TASK TO CARRY OUT
The data below is to be set down exactly.

DATA PROVIDED
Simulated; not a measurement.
{"formula": "Ag(NH3)2F·2NH3", "space_group": "Pnna", "property": "orbital make-up of the electronic states", "method": {"name": "r²SCAN+rVV10, with Löwdin's projections of the states", "program": "our DFT code", "known_error": "In our tests on 61 crystals, our DFT code and VASP agreed within 0.05 eV on a centre and 1 point on a share nine times in ten, but another choice of orbitals often changes a share by 10 to 60% of itself, and typically moves a centre by 0.1 eV, or by 0.3 for an early metal's d and 0.7 for a metal's p."}, "notes": ["Our DFT code projects the states on free atoms' orbitals, made orthogonal by Löwdin's method, and our own script averages over energy, so counts and shares are approximate.", "A shell's centre is the mean energy of the middle 80% of its filled states, over all its element's atoms, and its marks are the means around their 10% and 90% points. Its count includes its share of the bonds, so a formally empty shell has one too.", "What a shell has below the lowest energy that is counted, as in the 2s bands of N, O and F, is left out, so its count can be short.", "Energies are from the valence-band top, and states are counted down to −12 eV. A shell may have gaps between its marks, so its centre is a mean and needn't be a level. Weight in a distant band can pull a mark far out, and the centre too.", "The shares of the highest filled and the lowest empty state are means over any states that are degenerate with them. Those within 0.3 eV can differ, since a flatter band nearby can outweigh that state.", "The remaining notes are on the crystal's structure and ground state.", "r²SCAN+rVV10 puts Cu's and Ag's filled d levels too high, so such a compound's gap is typically 0.6 to 1.1 eV too narrow, and can close."], "caution": "Some of these results are doubtful; see the notes after them.", "values": {"filled_shells": {"Ag 4d": {"electrons_per_atom": 9.7, "centre_eV": -2.53, "lower_mark_eV": -4.2, "upper_mark_eV": -1.6}, "N 2p": {"electrons_per_atom": 4.4, "centre_eV": -5.15, "lower_mark_eV": -7.3, "upper_mark_eV": -1.4}, "H 1s": {"electrons_per_atom": 0.5, "centre_eV": -6.81, "lower_mark_eV": -7.5, "upper_mark_eV": -5.4}, "F 2p": {"electrons_per_atom": 5.7, "centre_eV": -2.83, "lower_mark_eV": -4.5, "upper_mark_eV": -2.3}}, "shares_within_0.3_eV_of_the_valence_band_top_percent": {"Ag 4d": 50, "N 2p": 29, "the rest": 21}, "shares_within_0.3_eV_of_the_conduction_band_bottom_percent": {"H 1s": 30, "N 2p": 8, "Ag 4d": 7, "the rest": 54}, "shares_of_the_highest_filled_state_percent": {"Ag 4d": 51, "N 2p": 28, "the rest": 20}, "shares_of_the_lowest_empty_state_percent": {"H 1s": 30, "Ag 4d": 9, "N 2p": 7, "the rest": 53}}, "structure": {"cell": {"a": 6.599, "b": 13.306, "c": 6.802}, "sites": [["Ag", "4a", 0, 0, 0], ["N", "8e", 0.0542, 0.1479, 0.0891], ["N", "8e", 0.1367, 0.6261, 0.0973], ["H", "8e", 0.0067, 0.661, 0.1414], ["H", "8e", 0.0724, 0.6829, 0.643], ["H", "8e", 0.1081, 0.1887, 0.9726], ["H", "8e", 0.103, 0.5526, 0.0741], ["H", "8e", 0.1627, 0.1468, 0.199], ["H", "8e", 0.1782, 0.6567, 0.9659], ["F", "4d", 0.7104, 0.25, 0.25]], "relaxed_in": "r²SCAN+rVV10", "starting_structure": "a calculated one from the Materials Project"}, "ground_state": {"method": "r²SCAN+rVV10", "program": "our DFT code", "energy_above_hull_meV_per_atom": 37, "magnetic_order": "none"}, "notes_on_the_results": {"notes": ["The rest of the states lies in shells that aren't named, such as most elements' outer s, or in no orbital, as between the atoms. At the conduction-band bottom it is so large that the named shells are a poor description. Most metals' empty p shells aren't projected on, so their neighbours' counts and shares take in part of that weight."]}, "run_times": {"this_property": ["Our DFT code, r²SCAN+rVV10 single point with density of states (72 atoms, 48 k-points, 360-point k-mesh for the density of states): 72 s on 16 vCPUs (AMD EPYC)."]}}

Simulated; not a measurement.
{"formula": "CsFe(SeO3)(SeO4)", "space_group": "R32", "property": "band gap", "method": {"name": "HSE06, without phonons or spin–orbit coupling", "program": "dft", "known_error": "In our tests on 44 magnetic insulators of 3d metals, HSE06 missed the measured gap, mostly an edge of absorption, by 0.7 eV on average, and was usually too wide."}, "notes": ["Whether the gap is direct is judged in the zone of the magnetic cell, which is twice as large as the crystal's primitive cell and folds its bands.", "Excitations within a partly filled d shell can absorb light far below this gap.", "The remaining notes are on the crystal's structure and ground state.", "A non-collinear magnetic order, of which none was calculated, may be lower.", "r²SCAN+U can choose the wrong magnetic order, or give one to a crystal that really has none."], "values": {"band_gap_eV": 3.64, "gap_type": "indirect, but nearly direct", "least_direct_gap_eV": 3.66, "sizes_of_the_largest_moments_within_atomic_spheres_μB": {"Fe": 4.02, "O": 0.12}}, "structure": {"cell": {"a": 5.423, "c": 44.569}, "sites": [["Cs", "3a", 0, 0, 0], ["Cs", "3b", 0, 0, 0.5], ["Fe", "6c", 0, 0, 0.098], ["Se", "6c", 0, 0, 0.2297], ["Se", "6c", 0, 0, 0.3893], ["O", "6c", 0, 0, 0.3531], ["O", "18f", 0.0072, 0.5597, 0.2649], ["O", "18f", 0.0149, 0.4684, 0.4551]], "relaxed_in": "r²SCAN+U (U = 2.5 eV on Fe)", "starting_structure": "a guess, made by putting other elements into another crystal's structure, and relaxing or resizing it with learned potentials"}, "ground_state": {"method": "r²SCAN+U", "program": "dft", "energy_above_hull_meV_per_atom": 0, "band_gap_eV": 2.69, "magnetic_order": "antiferromagnetic"}, "notes_on_the_results": {"notes": ["The remaining notes are on the crystal's structure and ground state.", "The crystal's relaxation began in space group R3 with 22 atoms in the primitive cell, and ended within 0.03 Å of the higher symmetry of space group R32."]}, "run_times": {"this_property": ["HSE06 single point with band energies (44 atoms, 12 k-points, bands at 7 k-points, spin-polarised): 7.1 min on 32 vCPUs (Intel Xeon)."]}}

WORKED SOLUTION
Simulated; not a measurement.
{"formula": "Ag(NH3)2F·2NH3", "space_group": "Pnna", "property": "orbital make-up of the electronic states", "method": {"name": "r²SCAN+rVV10, with Löwdin's projections of the states", "program": "our DFT code", "known_error": "In our tests on 61 crystals, our DFT code and VASP agreed within 0.05 eV on a centre and 1 point on a share nine times in ten, but another choice of orbitals often changes a share by 10 to 60% of itself, and typically moves a centre by 0.1 eV, or by 0.3 for an early metal's d and 0.7 for a metal's p."}, "notes": ["Our DFT code projects the states on free atoms' orbitals, made orthogonal by Löwdin's method, and our own script averages over energy, so counts and shares are approximate.", "A shell's centre is the mean energy of the middle 80% of its filled states, over all its element's atoms, and its marks are the means around their 10% and 90% points. Its count includes its share of the bonds, so a formally empty shell has one too.", "What a shell has below the lowest energy that is counted, as in the 2s bands of N, O and F, is left out, so its count can be short.", "Energies are from the valence-band top, and states are counted down to −12 eV. A shell may have gaps between its marks, so its centre is a mean and needn't be a level. Weight in a distant band can pull a mark far out, and the centre too.", "The shares of the highest filled and the lowest empty state are means over any states that are degenerate with them. Those within 0.3 eV can differ, since a flatter band nearby can outweigh that state.", "The remaining notes are on the crystal's structure and ground state.", "r²SCAN+rVV10 puts Cu's and Ag's filled d levels too high, so such a compound's gap is typically 0.6 to 1.1 eV too narrow, and can close."], "caution": "Some of these results are doubtful; see the notes after them.", "values": {"filled_shells": {"Ag 4d": {"electrons_per_atom": 9.7, "centre_eV": -2.53, "lower_mark_eV": -4.2, "upper_mark_eV": -1.6}, "N 2p": {"electrons_per_atom": 4.4, "centre_eV": -5.15, "lower_mark_eV": -7.3, "upper_mark_eV": -1.4}, "H 1s": {"electrons_per_atom": 0.5, "centre_eV": -6.81, "lower_mark_eV": -7.5, "upper_mark_eV": -5.4}, "F 2p": {"electrons_per_atom": 5.7, "centre_eV": -2.83, "lower_mark_eV": -4.5, "upper_mark_eV": -2.3}}, "shares_within_0.3_eV_of_the_valence_band_top_percent": {"Ag 4d": 50, "N 2p": 29, "the rest": 21}, "shares_within_0.3_eV_of_the_conduction_band_bottom_percent": {"H 1s": 30, "N 2p": 8, "Ag 4d": 7, "the rest": 54}, "shares_of_the_highest_filled_state_percent": {"Ag 4d": 51, "N 2p": 28, "the rest": 20}, "shares_of_the_lowest_empty_state_percent": {"H 1s": 30, "Ag 4d": 9, "N 2p": 7, "the rest": 53}}, "structure": {"cell": {"a": 6.599, "b": 13.306, "c": 6.802}, "sites": [["Ag", "4a", 0, 0, 0], ["N", "8e", 0.0542, 0.1479, 0.0891], ["N", "8e", 0.1367, 0.6261, 0.0973], ["H", "8e", 0.0067, 0.661, 0.1414], ["H", "8e", 0.0724, 0.6829, 0.643], ["H", "8e", 0.1081, 0.1887, 0.9726], ["H", "8e", 0.103, 0.5526, 0.0741], ["H", "8e", 0.1627, 0.1468, 0.199], ["H", "8e", 0.1782, 0.6567, 0.9659], ["F", "4d", 0.7104, 0.25, 0.25]], "relaxed_in": "r²SCAN+rVV10", "starting_structure": "a calculated one from the Materials Project"}, "ground_state": {"method": "r²SCAN+rVV10", "program": "our DFT code", "energy_above_hull_meV_per_atom": 37, "magnetic_order": "none"}, "notes_on_the_results": {"notes": ["The rest of the states lies in shells that aren't named, such as most elements' outer s, or in no orbital, as between the atoms. At the conduction-band bottom it is so large that the named shells are a poor description. Most metals' empty p shells aren't projected on, so their neighbours' counts and shares take in part of that weight."]}, "run_times": {"this_property": ["Our DFT code, r²SCAN+rVV10 single point with density of states (72 atoms, 48 k-points, 360-point k-mesh for the density of states): 72 s on 16 vCPUs (AMD EPYC)."]}}

Simulated; not a measurement.
{"formula": "CsFe(SeO3)(SeO4)", "space_group": "R32", "property": "band gap", "method": {"name": "HSE06, without phonons or spin–orbit coupling", "program": "dft", "known_error": "In our tests on 44 magnetic insulators of 3d metals, HSE06 missed the measured gap, mostly an edge of absorption, by 0.7 eV on average, and was usually too wide."}, "notes": ["Whether the gap is direct is judged in the zone of the magnetic cell, which is twice as large as the crystal's primitive cell and folds its bands.", "Excitations within a partly filled d shell can absorb light far below this gap.", "The remaining notes are on the crystal's structure and ground state.", "A non-collinear magnetic order, of which none was calculated, may be lower.", "r²SCAN+U can choose the wrong magnetic order, or give one to a crystal that really has none."], "values": {"band_gap_eV": 3.64, "gap_type": "indirect, but nearly direct", "least_direct_gap_eV": 3.66, "sizes_of_the_largest_moments_within_atomic_spheres_μB": {"Fe": 4.02, "O": 0.12}}, "structure": {"cell": {"a": 5.423, "c": 44.569}, "sites": [["Cs", "3a", 0, 0, 0], ["Cs", "3b", 0, 0, 0.5], ["Fe", "6c", 0, 0, 0.098], ["Se", "6c", 0, 0, 0.2297], ["Se", "6c", 0, 0, 0.3893], ["O", "6c", 0, 0, 0.3531], ["O", "18f", 0.0072, 0.5597, 0.2649], ["O", "18f", 0.0149, 0.4684, 0.4551]], "relaxed_in": "r²SCAN+U (U = 2.5 eV on Fe)", "starting_structure": "a guess, made by putting other elements into another crystal's structure, and relaxing or resizing it with learned potentials"}, "ground_state": {"method": "r²SCAN+U", "program": "dft", "energy_above_hull_meV_per_atom": 0, "band_gap_eV": 2.69, "magnetic_order": "antiferromagnetic"}, "notes_on_the_results": {"notes": ["The remaining notes are on the crystal's structure and ground state.", "The crystal's relaxation began in space group R3 with 22 atoms in the primitive cell, and ended within 0.03 Å of the higher symmetry of space group R32."]}, "run_times": {"this_property": ["HSE06 single point with band energies (44 atoms, 12 k-points, bands at 7 k-points, spin-polarised): 7.1 min on 32 vCPUs (Intel Xeon)."]}}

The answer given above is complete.